There are more than five million cocoa farmers worldwide, many working in remote parts of West Africa, Asia and the Americas. Their sheer number makes it very difficult to make industry-wide changes. To transform the cocoa industry in the systematic way required, we need to partner effectively with NGOs, governments, food manufacturers and other interested groups. By drawing on our collective expertise and resources across the world to deliver a holistic program from farm to factory, we can help safeguard the future of our industry.

From the cocoa supply chain


At the end of the cocoa supply chain is the chocolate bar in your hand.

"While demand is increasing, yields are declining - and unless our industry acts now, this situation is unsustainable"

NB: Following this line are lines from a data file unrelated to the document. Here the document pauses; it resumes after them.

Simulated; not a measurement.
{"formula": "MnFe3Sn2(PO4)6", "space_group": "R3", "property": "band gap", "method": {"name": "HSE06, without phonons or spin–orbit coupling, but for the values that name the coupling", "program": "dft", "known_error": "In our tests on 44 magnetic insulators of 3d metals, HSE06 missed the measured gap, mostly an edge of absorption, by 0.7 eV on average, and was usually too wide."}, "notes": ["The least direct gap is taken within one spin.", "That is with the moments along c, and is only an estimate, since a magnet's band edges may be other states in the two methods.", "Coordinates of k are in the reciprocal axes of the conventional cell.", "The remaining notes are on the crystal's structure and ground state.", "r²SCAN+U can choose the wrong magnetic order, or give one to a crystal that really has none."], "values": {"band_gap_eV": 1.24, "gap_type": "between opposite spins", "valence_top_at": "zone-boundary point k = (0, 0.5, 1)", "conduction_bottom_at": "Γ", "least_direct_gap_eV": 1.32, "least_direct_gap_at": "Γ", "band_gap_with_spin_orbit_eV": 1.24, "sizes_of_the_largest_moments_within_atomic_spheres_μB": {"Mn": 4.14, "Fe": 3.99, "O": 0.1}}, "structure": {"cell": {"a": 8.715, "c": 20.183}, "sites": [["Mn", "3a", 0, 0, 0.0032], ["Fe", "3a", 0, 0, 0.1959], ["Fe", "3a", 0, 0, 0.5026], ["Fe", "3a", 0, 0, 0.6955], ["Sn", "3a", 0, 0, 0.3492], ["Sn", "3a", 0, 0, 0.8482], ["P", "9b", 0.0278, 0.3633, 0.7636], ["P", "9b", 0.0317, 0.6689, 0.2665], ["O", "9b", 0.0179, 0.2049, 0.1555], ["O", "9b", 0.0045, 0.7841, 0.6641], ["O", "9b", 0.0036, 0.1768, 0.7788], ["O", "9b", 0.0001, 0.8325, 0.2738], ["O", "9b", 0.1108, 0.4413, 0.6985], ["O", "9b", 0.147, 0.6897, 0.2071], ["O", "9b", 0.1659, 0.5005, 0.0912], ["O", "9b", 0.16, 0.6721, 0.5841]], "relaxed_in": "r²SCAN+U (U = 1.7 eV on Mn and 2.5 eV on Fe)", "starting_structure": "a calculated one from the Materials Project"}, "ground_state": {"method": "r²SCAN+U", "program": "dft", "energy_above_hull_meV_per_atom": 88, "band_gap_eV": 0.72, "band_gap_with_spin_orbit_eV": 0.72, "magnetic_order": "ferrimagnetic"}, "notes_on_the_results": {"notes": ["The valence top is in the majority spin, and the conduction bottom in the other.", "Spin–orbit coupling doesn't change the gap in r²SCAN+U on this structure, and so is taken not to change HSE06's."]}, "run_times": {"this_property": ["HSE06 single point with band energies (36 atoms, 16 k-points, bands at 4 k-points, spin-polarised): 2.3 min on 16 vCPUs (AMD EPYC)."]}}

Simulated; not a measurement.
{"formula": "BaAl4O7", "space_group": "Pmn2_1", "property": "vacancy", "of": {"defect": "Ba vacancy", "charge": 0}, "method": {"name": "r²SCAN supercell, relaxed in a fixed cell", "program": "dft", "known_error": "In 25 pure metals the vacancy's energy was 0.3 eV from the measured one on average and up to 1.1 eV off, and five vacancies other than O's in compounds with a gap were 0.2 to 1.1 eV too low; no alloy or metallic compound was checked, and of magnetic compounds only two oxides, whose O vacancies were 0.3 and 0.9 eV too high."}, "notes": ["It is in a supercell of 96 atoms that repeats every 10.3 Å.", "In the compound the chemical potential of Ba is at most its element's, and wherever it is lower, the vacancy costs less by as much.", "Only the neutral defect was calculated, though in a crystal with a gap a charged one may cost less.", "The remaining notes are on the crystal's structure and ground state.", "The gap in r²SCAN is typically 20 to 30% too narrow, by our tests."], "caution": "Some of these results are doubtful; see the notes after them.", "structure": {"cell": {"a": 12.823, "b": 5.151, "c": 4.902}, "sites": [["Ba", "2a", 0, 0.1774, 0], ["Al", "4b", 0.1188, 0.6794, 0.4802], ["Al", "4b", 0.2495, 0.1781, 0.4708], ["O", "2a", 0, 0.7966, 0.3668], ["O", "4b", 0.1324, 0.735, 0.8288], ["O", "4b", 0.1365, 0.3515, 0.4076], ["O", "4b", 0.2232, 0.8641, 0.3259]], "relaxed_in": "r²SCAN", "starting_structure": "a calculated one from the Alexandria database"}, "values": {"formation_energy_with_its_atom_put_in_its_element_eV": 11.35, "the_same_with_no_atom_moved_eV": 12.25, "element_as": "bcc Ba (space group Im-3m)", "change_of_net_moment_muB": 2.0}, "ground_state": {"method": "r²SCAN", "program": "dft", "energy_above_hull_meV_per_atom": 38, "magnetic_order": "none"}, "notes_on_the_results": {"notes": ["Relaxing moves the nearest atoms: 5 O by 0.09 to 0.32 Å outwards.", "The crystal's gap in r²SCAN is 5.08 eV, and the vacancy leaves 2.0 empty states about 0.2 eV above the valence band.", "Many real oxides, nitrides and halides trap a hole on one or two anions beside a cation's vacancy, and a functional without exact exchange tends to spread it. So such a vacancy's empty levels may lie much deeper in the gap, and nothing here shows that it is a shallow acceptor.", "A learned potential (PET-OMat) gave DFT its first guess, and found no other low minimum by pushing the atoms around this vacancy. From the undistorted crystal, DFT reached the same energy. Four further starting structures for DFT had a new bond between two of the vacancy's anions. Those gave no clearly lower form.", "The remaining notes are on the crystal's structure and ground state.", "Another structure of this formula, one built by analogy with a form of SrAl₄O₇, in space group C2/c, lies 21 meV per atom below the crystal."]}, "run_times": {"this_property": ["The learned potential PET-OMat, relaxations of a supercell with a vacancy (95 atoms, 1 defect position): 2.1 min on 16 vCPUs (AMD EPYC).", "r²SCAN relaxation in a fixed cell, 13 runs (6 k-points): from 26 s (96 atoms, 5 steps) to 1.7 min (95 atoms, spin-polarised, 7 steps) on 16 vCPUs (AMD EPYC), summing to 12 min.", "r²SCAN single point, 26 runs (95 atoms, spin-polarised): from 34 s (6 k-points) to 94 s (3×3×3 k-mesh) on 16 vCPUs (AMD EPYC), summing to 21 min.", "r²SCAN single point, 2 runs (24 atoms): 17 s (24 k-points) and 36 s (108 k-points) on 4 vCPUs (AMD EPYC).", "Together these used 9.5 vCPU-hours.", "Its runs, timed or not, include those on the perfect crystal, but not any shared ones behind its element's energy."]}}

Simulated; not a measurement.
{"formula": "CsGeBr3", "space_group": "R3m", "property": "second-order optical susceptibility", "method": {"name": "r²SCAN perturbation theory to third order, for the electrons at low frequency with the ions held, on the structure from r²SCAN+rVV10", "program": "The DFT code, with our own scripts for the figures over directions", "known_error": "In our tests on CdTe, ZnGeP₂, GaAs and ZnO, whose gaps in r²SCAN are under 1.5 eV, the largest entries were 1.2, 1.2, 1.35 and 3.2 times those measured with infrared light (ZnO's by Zu et al., arXiv:2304.14532), and a smaller entry was far rougher."}, "notes": ["The response has local fields but no excitons, and keeps r²SCAN's own gap, which is about 1.2 eV on its k-mesh, though a mesh can miss the band edges.", "d is half of χ⁽²⁾, in Voigt's notation with x along a and z along c. Symmetry, and Kleinman's at low frequency, gives the entries that aren't listed, and all change sign in the inverted crystal.", "A powder's d is Kurtz and Perry's root mean square over orientations, which ignores phase matching. The largest d is a size, without its sign.", "The remaining notes are on the crystal's structure and ground state.", "The gap of a halide in r²SCAN+rVV10 is typically 25 to 35% too narrow, by our tests."], "values": {"powder_d_pm_per_V": 23.8, "largest_d_with_pump_and_harmonic_polarised_alike_pm_per_V": 30.8, "light_polarised_for_that_d": "at θ = 42° from z and φ = 30° from x", "d_pm_per_V": {"d33": 27.7, "d31": 17.1, "d22": -7.74}, "refractive_indices_for_light_polarised": {"across c": 2.261, "along c": 2.234}, "miller_ratio_pm_per_V": 0.353}, "structure": {"cell": {"a": 7.827, "c": 9.849}, "sites": [["Cs", "3a", 0, 0, 0], ["Ge", "3a", 0, 0, 0.4767], ["Br", "9b", 0.1606, 0.8394, 0.3423]], "relaxed_in": "r²SCAN+rVV10", "starting_structure": "a calculated one from the Materials Project"}, "ground_state": {"method": "r²SCAN+rVV10", "program": "dft", "energy_above_hull_meV_per_atom": 0, "magnetic_order": "none"}, "notes_on_the_results": {"notes": ["Miller's ratio is the powder's d over the cube of the mean linear susceptibility. The run bounds its own numerical error at 0.01 pm/V in an entry of d."]}, "run_times": {"this_property": ["r²SCAN DFPT Raman tensors and χ⁽²⁾ with their ground state (5 atoms, 4×4×4 k-mesh, 11×11×11 k-mesh for the density and further k-points of its own for the field's response): 96 s on 16 vCPUs (AMD EPYC)."]}}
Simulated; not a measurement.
{"formula": "Cu4Zn8In", "space_group": "I4/mmm", "property": "Bader charges", "method": {"name": "r²SCAN, with Bader's analysis of the density", "program": "our DFT code", "known_error": "In our tests on over 100 crystals, our DFT code's and VASP's mean charges of an element differed by 0.01 e in the median, and by about 0.3 e at most, in perchlorates, where our DFT code's match a calculation with all the electrons."}, "notes": ["Sites are numbered by element in the order of the structure's list, and are given only where an element's atoms differ by 0.05 e or more.", "A Bader charge is not an oxidation state: in a salt it's usually smaller, and in an alloy it also counts how the atoms share the space.", "Our own script averages the atoms' charges, and gives any maximum of the density on a bond between two like atoms of a non-metal or metalloid to those atoms.", "Electrons between the atoms, as in an electride, count as an atom's unless the density has a maximum there."], "values": {"mean_charges_e": {"Cu": -0.24, "Zn": 0.08, "In": 0.34}, "charges_of_unlike_sites_e": {"Zn1": 0.1, "Zn2": 0.05}, "mean_basin_volumes_Å3": {"Cu": 13.1, "Zn": 13.9, "In": 20.5}}, "structure": {"cell": {"a": 8.555, "c": 5.019}, "sites": [["Cu", "8f", 0.25, 0.25, 0.25], ["Zn", "8i", 0.3463, 0, 0], ["Zn", "8j", 0.2761, 0.5, 0], ["In", "2a", 0, 0, 0]], "relaxed_in": "r²SCAN", "starting_structure": "a calculated one from the Alexandria database"}, "ground_state": {"method": "r²SCAN", "program": "our DFT code", "energy_above_hull_meV_per_atom": 66, "magnetic_order": "none"}, "run_times": {"this_property": ["Our DFT code, r²SCAN single point with Bader charges (13 atoms, 500 k-points): 64 s on 4 vCPUs (Intel Xeon)."]}}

Comparison of crop returns in Côte d'Ivoire 2008

Poorly maintained cocoa Well maintained cocoa Well maintained palm oil Well maintained rubber
Production (kg/ha)
400 700 8,000 1,600
Price (USD/kg)
1.0305 1.0305 0.08015 1.51827
Gross income (USD/ha)
412.2 721.35 641.2 2430.766
Valuation day at work (USD)
7.328 7.586 9.258 33.506

Note: Prices quoted are from 2008. Figures for palm oil and rubber are from established plantings and farmers will not see comparable returns until some years after initial planting.

Côte d'Ivoire crop returns demonstrate the difference good agricultural practices can make to cocoa yields. Even so, cocoa still lags behind well-maintained palm oil and rubber in terms of productivity and potential income, making it a less attractive crop to farmers.